According to the forum thread on KTable aggregations, which release will include the queryable state feature?

** TEXT EXCERPT follows **

Re: KTable aggregations send intermediate results downstream?

Mathieu Fenniak Wed, 24 Aug 2016 19:49:31 -0700

Hi Guozhang,

I've been working around this issue by dropping down to the Processor
API, but, I was hoping you might be able to point out if there is a
flaw is in this proposed change:


    
https://github.com/apache/kafka/compare/trunk...mfenniak:suppress-duplicate-repartition-output

This adjusts KTableRepartitionMap so that if there's no change in the
group-by key, the repartition processor just forwards the changed
value onwards.  (This breaks a couple of tests that anticipate the
exact existing output, so don't consider this a complete patch...)

Mathieu


On Fri, Aug 19, 2016 at 12:29 PM, Guozhang Wang <wangg...@gmail.com> wrote:
> Hi Mathieu,
>
> If you are only interested in the aggregate result "snapshot" but not its
> change stream (note that KTable itself is not actually a "table" as in
> RDBMS, but still a stream), you can try to use the queryable state feature
> that is available in trunk, which will be available in 0.10.1.0 release.

** End of TEXT EXCERPT **
** RAW DATA follows **

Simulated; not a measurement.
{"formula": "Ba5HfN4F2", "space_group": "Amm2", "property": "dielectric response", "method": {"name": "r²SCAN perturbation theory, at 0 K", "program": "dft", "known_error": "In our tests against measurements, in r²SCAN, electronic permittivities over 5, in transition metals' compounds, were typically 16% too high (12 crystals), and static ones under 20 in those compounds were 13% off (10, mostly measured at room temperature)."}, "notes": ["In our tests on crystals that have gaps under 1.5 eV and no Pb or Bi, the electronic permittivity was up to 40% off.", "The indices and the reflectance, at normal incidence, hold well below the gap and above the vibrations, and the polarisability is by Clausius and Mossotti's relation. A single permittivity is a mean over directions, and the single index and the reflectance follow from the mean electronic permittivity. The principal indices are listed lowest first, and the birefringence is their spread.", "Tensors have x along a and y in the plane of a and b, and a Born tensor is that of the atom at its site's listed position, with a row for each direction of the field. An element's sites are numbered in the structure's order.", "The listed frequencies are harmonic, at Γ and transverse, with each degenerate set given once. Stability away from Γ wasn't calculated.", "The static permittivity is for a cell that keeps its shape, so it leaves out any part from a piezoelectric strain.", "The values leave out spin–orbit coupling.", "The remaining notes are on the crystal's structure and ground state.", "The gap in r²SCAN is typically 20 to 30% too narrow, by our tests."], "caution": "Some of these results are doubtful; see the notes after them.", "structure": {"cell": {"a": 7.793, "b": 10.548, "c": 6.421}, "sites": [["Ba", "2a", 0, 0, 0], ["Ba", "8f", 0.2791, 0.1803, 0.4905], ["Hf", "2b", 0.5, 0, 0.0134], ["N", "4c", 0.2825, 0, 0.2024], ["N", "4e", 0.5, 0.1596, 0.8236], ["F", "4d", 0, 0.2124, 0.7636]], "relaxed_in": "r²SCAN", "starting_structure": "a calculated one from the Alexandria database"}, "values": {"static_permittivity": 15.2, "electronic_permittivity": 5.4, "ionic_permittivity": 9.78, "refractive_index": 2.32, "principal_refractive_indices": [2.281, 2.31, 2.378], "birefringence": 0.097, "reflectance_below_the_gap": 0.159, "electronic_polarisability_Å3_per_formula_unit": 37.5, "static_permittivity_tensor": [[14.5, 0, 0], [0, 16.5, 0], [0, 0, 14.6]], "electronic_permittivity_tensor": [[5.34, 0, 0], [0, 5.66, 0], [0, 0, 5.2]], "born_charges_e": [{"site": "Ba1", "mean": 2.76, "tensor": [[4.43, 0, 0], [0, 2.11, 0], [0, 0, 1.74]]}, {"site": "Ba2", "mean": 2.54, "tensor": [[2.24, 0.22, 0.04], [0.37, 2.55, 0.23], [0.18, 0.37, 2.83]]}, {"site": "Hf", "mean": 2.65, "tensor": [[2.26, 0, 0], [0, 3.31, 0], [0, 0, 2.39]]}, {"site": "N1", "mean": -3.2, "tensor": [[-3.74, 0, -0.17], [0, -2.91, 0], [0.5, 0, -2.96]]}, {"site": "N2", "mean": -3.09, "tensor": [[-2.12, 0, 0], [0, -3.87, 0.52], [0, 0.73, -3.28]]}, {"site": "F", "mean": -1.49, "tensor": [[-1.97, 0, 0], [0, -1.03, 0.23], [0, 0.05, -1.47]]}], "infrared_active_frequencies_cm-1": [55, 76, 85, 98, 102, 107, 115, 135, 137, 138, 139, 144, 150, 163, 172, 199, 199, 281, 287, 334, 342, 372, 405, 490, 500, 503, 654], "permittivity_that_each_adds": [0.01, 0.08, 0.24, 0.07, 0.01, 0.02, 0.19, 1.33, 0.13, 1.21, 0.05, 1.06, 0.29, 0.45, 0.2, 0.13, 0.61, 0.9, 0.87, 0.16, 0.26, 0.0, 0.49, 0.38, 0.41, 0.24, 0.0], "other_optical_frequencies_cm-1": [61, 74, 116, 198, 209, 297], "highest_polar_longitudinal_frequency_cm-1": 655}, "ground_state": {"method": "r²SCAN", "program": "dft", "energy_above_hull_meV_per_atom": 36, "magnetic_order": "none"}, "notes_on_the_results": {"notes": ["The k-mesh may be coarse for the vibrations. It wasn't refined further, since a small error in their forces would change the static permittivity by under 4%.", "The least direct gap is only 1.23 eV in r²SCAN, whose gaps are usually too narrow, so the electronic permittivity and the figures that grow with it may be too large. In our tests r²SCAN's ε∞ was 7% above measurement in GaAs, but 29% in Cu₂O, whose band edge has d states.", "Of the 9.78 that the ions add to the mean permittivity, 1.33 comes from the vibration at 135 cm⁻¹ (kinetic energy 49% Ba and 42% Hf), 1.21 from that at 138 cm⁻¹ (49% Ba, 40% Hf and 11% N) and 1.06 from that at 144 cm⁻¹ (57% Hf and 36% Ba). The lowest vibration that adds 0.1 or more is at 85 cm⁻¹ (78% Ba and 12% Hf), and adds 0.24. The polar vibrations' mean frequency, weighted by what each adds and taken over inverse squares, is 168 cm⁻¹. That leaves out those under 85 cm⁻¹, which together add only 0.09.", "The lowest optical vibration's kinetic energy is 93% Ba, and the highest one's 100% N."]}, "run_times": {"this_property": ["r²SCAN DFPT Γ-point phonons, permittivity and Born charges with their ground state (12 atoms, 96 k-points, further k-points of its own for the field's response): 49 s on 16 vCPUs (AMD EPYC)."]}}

** End of RAW DATA **

> [EXERCISE SOLUTION]:
The 0.10.1.0 release.